• Brief:
Please list every map that the text on pre-vector bundles writes with the arrow `\to`, in order of appearance.

• Study text:
Definition. Let $X$ be a scheme. A pre-vector bundle on $X$ is an $X$-scheme $V$ such that for every $X$-scheme $T$ the set of $T$-valued points $V(T)=\hom_X(T,V)$ carries the structure of a module over $\mathcal{O}_T(T)$. This structure belongs to the data. For $X$-morphisms $T \to T'$ we require that $V(T') \to V(T)$ is linear over $\mathcal{O}_{T'}(T') \to \mathcal{O}_T(T)$. There is an obvious notion of a morphism of pre-vector bundles. Thus, we obtain a category. Every morphism $X' \to X$ induces a pullback functor $V \mapsto V|_{X'}$ (the underlying scheme is $V \times_X X'$) from pre-vector bundles on $X$ to pre-vector bundles on $X'$.

An example is $\mathbb{A}^n_X$ with the usual module structure on $\mathbb{A}^n_X(T) = \mathcal{O}_T(T)^n$. Any pre-vector bundle isomorphic to $\mathbb{A}^n_X$ for some $n$ is called trivial. A vector bundle over $X$ is a pre-vector $V$ bundle over $X$ which is locally trivial, i.e. there is an open covering $\{X_i \to X\}_i$ such that $V|_{X_i}$ is trivial for each $i$. We obtain a category of vector bundles.

If $E$ is a quasi-coherent module on $X$, then $\mathbb{V}(E):=\mathrm{Spec}(\mathrm{Sym}(\check{E}))$ is an affine $X$-scheme with $\mathbb{V}(E)(T) = \hom_{\mathcal{O}_T}(p^* \check{E},\mathcal{O}_T)$ for $p : T \to X$. This set has a canonical $\mathcal{O}_T(T)$-module structure, so that $\mathbb{V}(E)$ becomes a pre-vector bundle. Observe that $\mathbb{V}(\mathcal{O}_X^n)=\mathbb{A}^n_X$ is the trivial vector bundle. Hence, if $E$ is locally free, then $\mathbb{V}(E)$ is a vector bundle. Clearly this defines a functor $\mathbb{V}(-)$ from the category of locally free sheaves to the category of vector bundles over $X$.

• Data:
Simulation summary

Within PBEsol, ScPd₅Al₄ in P4/mmm, no. 123 is found to have a formation enthalpy of -0.90 eV atom⁻¹.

• Problem solution:
- $T \to T'$
- $V(T') \to V(T)$
- $\mathcal{O}_{T'}(T') \to \mathcal{O}_T(T)$
- $X' \to X$
- $X_i \to X$
- $p : T \to X$